The Tax Court avoided that issue by looking at 6103(h)(4)(C) which allows for disclosure of both returns and return information; however, it limits disclosure to situations in which “return or return information directly relates to a transactional relationship between a person who is a party to the proceeding and the taxpayer which directly affects the resolution of an issue in the proceeding.” So, the Tax Court needed to decide if the employer/worker relationship is a transactional relationship and whether the return information of the workers directly relates to this relationship and whether “information related to the transactional relationship directly affect(s) the resolution of the issue in this case.”

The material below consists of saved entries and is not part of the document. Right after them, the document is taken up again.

r2SCAN+rVV10 run on F6 Sr1 V1 Zn1 (11-20) surface (space group P312), 10.8 Å thick film finished: net spin moment = 0.33 μ_B/atom
DFT (LDA) run on FePt2Ni (space group C2/m) finished: net spin moment = 1.17 μ_B/atom
DFT-PBEsol run on Co1 Fe3 Mn1 (100) surface (space group Imm2), 3.6 Å thick film (remark: doubtful) finished: net spin moment = 2.16 μ_B/atom
DFT-PBEsol run on GdP, (001) film, about 8 Å thick, with Zr for the outermost Gd finished: net spin moment = 1.15 μ_B/atom
DFT-PBEsol run on Co3 In2 O8 (space group C2/m) finished: net spin moment = 0.08 μ_B/atom
SOGGA run on Ga1 Rh2 V1 (100) surface (space group I4/mmm), 7.8 Å thick film finished: net spin moment = 0.21 μ_B/atom
DFT (LDA) run on orthorhombic perovskite ScVO3 finished: net spin moment = 0.40 μ_B/atom
DFT-PBEsol run on Cs4 O4 Ru1 (010) surface (space group C2/m), 13.2 Å thick film finished: net spin moment = 0.22 μ_B/atom
DFT (r2SCAN) run on NbFeP (space group Pnma), (010) surface, 5.3 Å film finished: net spin moment = 0.62 μ_B/atom
hybrid DFT (HSE06) run on Pd4AgSn, (100) film, about 8 Å thick (on the ordered crystal's own axes), with Ni for the outermost Pd finished: net spin moment = 0.34 μ_B/atom
DFT (r2SCAN) run on Cu3Au-type MnPd3 (111) surface, 6.7 Å thick film finished: net spin moment = 1.28 μ_B/atom
DFT (r2SCAN) run on Al1 Co8 (001) surface (space group I4/mmm), 7.0 Å thick film finished: net spin moment = 1.58 μ_B/atom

Computed values

Formula	Case	Theory	Remark	Segregation energy from an interstitial site in bulk Cu (negative if bound) (most stable site) [eV]
nitrogen impurity at the CSL Σ5 (310)[001] symmetric tilt boundary in fcc copper	solute coverage of one atom per 0.81 nm²	RPBE	the same calculation in r2SCAN missed its lab check	-0.70
N at the coincidence interface of Cu(111) with N-terminated WC-type TaN(0001)	one solute per 0.66 nm² of interface, lattice-matched at 4:3 surface cells with a 30° twist, mismatch strain of -0.6% and -0.6% taken up by TaN	r²SCAN	not checked against measurements; an idealized interface, with no sites tried inside the TaN	-0.06
N at the Cu(111)/N-terminated TiN(111) coincidence interface	one solute per 0.66 nm² of interface, lattice-matched at 4:3 surface cells with a 30° twist, mismatch strain of -2.4% and -2.4% taken up by TiN	r²SCAN	not checked against measurements; an idealized interface, with no sites tried inside the TiN	-0.04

Computed values

Q: What does r²SCAN give for tetragonal CoPt5 [P4/mmm]?
A: The softest optical mode frequency at q = 0 (negative if unstable) is 53.18 1/cm.

Q: What does HSE give for cubic SbRh3 [Pm-3m] (+2.4% biaxial strain in the (001) plane, other dimensions held)?
A: The softest optical mode frequency at q = 0 (negative if unstable) is 100.5 1/cm.

Task: estimate the PET-OMat-S (machine-learned potential) result for tetragonal NbMnGa [I4mm].
Answer: softest optical mode frequency at q = 0 (negative if unstable) 159.8 1/cm

As measured, unstrained Sc2Si2O7 (thortveitite, C2/m) has a refractive index of 1.793 (single crystal, at 589 nm, middle principal value).
Task: estimate the r²SCAN result for pyrochlore scandium disilicate [Fd-3m] (-3% biaxial strain in the (111) plane, other dimensions held).
Answer: softest optical mode frequency at q = 0 (negative if unstable) 75.55 1/cm, mean electronic dielectric constant ε∞ 4.070, orientationally averaged refractive index in the long-wavelength limit 2.017 and linear birefringence (e-ray index minus o-ray index) 0.004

The court found that the relationship met the necessary test, that the return information directly relates to this relationship and that the return information directly affects the resolution of an issue in the case. So, it found the return information disclosable but that did not end the matter because the IRS objected that even if it is disclosable “it is still not discoverable.” The IRS pointed to the fact that the tribe bore the burden of proof that the workers paid their taxes. This seems like a cruel argument if the IRS has the information that will allow the taxpayer to win their case and does not have to give it to the taxpayer because the taxpayer must prove their case. The Tax Court found that just because the tribe had the burden of proof does not mean that discovery cannot be had of the IRS citing to Tax Court Rule 70(b) which says parties can discover information “regardless of the burden of proof involved.” Keep in mind that sometimes the IRS has the burden of proof and it should be careful of arguments like this that could limit its ability to obtain information from the taxpayer through discovery.

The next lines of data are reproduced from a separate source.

Simulation summary

compound, space group, case, method, remark, result, observed
InGa3AlP5, R3m, -, DFT (LDA), -, mean electron effective mass 0.13 m_e, -
Mo3SnS8, P-6m2, +1% (0001) biaxial strain, r2SCAN+D3(BJ), -, lattice constant a 3.307 Å; lattice constant c 24.40 Å; density 4.765 g/cm³; mean distance to the nearest neighbour 2.455 Å; shortest distance from Sn to its first shell of neighbours 2.515 Å; longest distance from Sn to its first shell of neighbours 2.515 Å, -
HfNb2N3, P-3m1, on the lattice of TiNb2N3, DFT-PBE, -, mean distance to the nearest neighbour 2.177 Å; mean distance from the Hf site to its 6 nearest neighbours 2.190 Å, -
B2NP, P-6m2, -, vdW-DF, without LO-TO splitting, highest zone-center phonon frequency 1306 cm-1, -
hafnium nitride (HfN), P63/mmc, +1.2% uniaxial deformation along [0001], DFT-PBEsol, -, volume 11 Å³/atom, unstrained HfN (Fm-3m): volume = 11.53 Å³/atom (diffraction)
RuPd2NiGe2, P-4m2, +1% biaxial strain in the (001) plane, DFT-PBEsol, -, "density of states within about 0.2 eV of the Fermi level 0.766 states/eV per atom; energy relative to the unstrained cell 1.616 meV/atom; mean in-plane stress, positive in tension 1.850 GPa", -
cesium hexafluorotitanate (Cs2TiF6), P-3m1, -0.75% (0001) biaxial strain, DFT-PBEsol, -, "energy relative to the unstrained cell 0.340 meV/atom; mean in-plane stress, positive in tension -0.375 GPa", -
cobalt aluminide (CoAl), Cm, -2% (010) biaxial strain, DFT-PBEsol, -, net magnetic moment 0.1 μB/atom, -
TlBiMo2O6, Pmm2, "+3% biaxial strain in the (100) plane, other dimensions held", r2SCAN+rVV10, -, mean distance to the nearest neighbour 2.132 Å; shortest distance from O to its first shell of neighbours 1.946 Å; longest distance from O to its first shell of neighbours 2.239 Å, -
InGaN2, P3m1, -1.5% uniaxial deformation along [1-100], GFN1-xTB (tight binding), without LO-TO splitting, highest zone-center phonon frequency 468 cm-1, -
TaGe2Sb, R3m, +2% (0001) biaxial strain, DFT-PBE, -, volume 22 Å³/atom, -
B1 silver bromide, -, -, DFT-r2SCAN, -, Poisson's ratio (Hill average) 0.399; longitudinal speed of sound in a polycrystal 3.033 km/s; transverse speed of sound in a polycrystal 1.246 km/s; elastic Debye temperature 145.2 K, "Poisson's ratio = 0.399 (rock salt, single crystal, 300 K, Hill average of measured single-crystal constants, ultrasonic pulse), longitudinal speed of sound = 2.9 km/s, Debye temperature = 144 K (298 K, calorimetric, fitted to room-temperature data)"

Simulation summary

PBE+D3(BJ) gives a sheet of BiInSe3 (space group R3m) (2 layers) (remark: doubtful) an ionization potential of 5.99 eV.
LAK predicts that C substituting for N (next to 3 Ge) in Zr3Ge3N8 (space group R3) (1 in 16) has a net spin moment of the cell of 1 μB and a largest spin moment on one atom of 0.453 μB.
RPBE predicts that a Ga dopant on a Mg site (Ga_Mg) (site 1 of 2) in Mg3CaH8 (space group #71) (1/6 substitution) (remark: doubtful) has a theoretical widest gap near the Fermi level of 1.915 eV.
r²SCAN gives a neutral S vacancy (site 3 of 5) in Zr2Sn2S7Se (space group Cm) (24-atom cell) a mean outward shift of the defect site's first shell of neighbours of 0.105 Å and a largest shift of a host atom of 0.571 Å.
revPBE predicts that a S dopant on a Br site (S_Br) in LiBr (space group #139) (doped at 1 in 16, biaxially strained by +2% in the (001) plane) has a net spin moment of the cell of 1 μB and a largest spin moment on one atom of 0.690 μB.
rev-vdW-DF2 predicts that a two-dimensional crystal of GeC (space group #187) (3 ML) has a cleavage energy of 0.36 J/m².
rev-vdW-DF2 predicts that neutral Se on the S site (Se_S) in TaWS2Se2 (space group #187) (24-site supercell) has a density of states within about 0.4 eV of the Fermi level of 0.365 states/eV per atom.
PBEsol predicts that ordered TiGa0.5Al0.5 (space group #47) has a formation energy of -0.47 eV per atom.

In a case like this the IRS represents the interest of the 70 individuals whose return information will come out even though they have no voice in the matter. The IRS defense of disclosure makes sense but so does the Court’s determination that the information meets the exception in the statute. Failure to allow the information to come out could cause the tribe to pay a tax which its workers already paid. The competing policy interest of the protection of the worker’s return information and the tribe’s interests properly fall on the side of preventing the tribe from having to pay a tax it should not owe. The case does not talk about how the return information of the workers might be protected as the information is disclosed but that issue is present.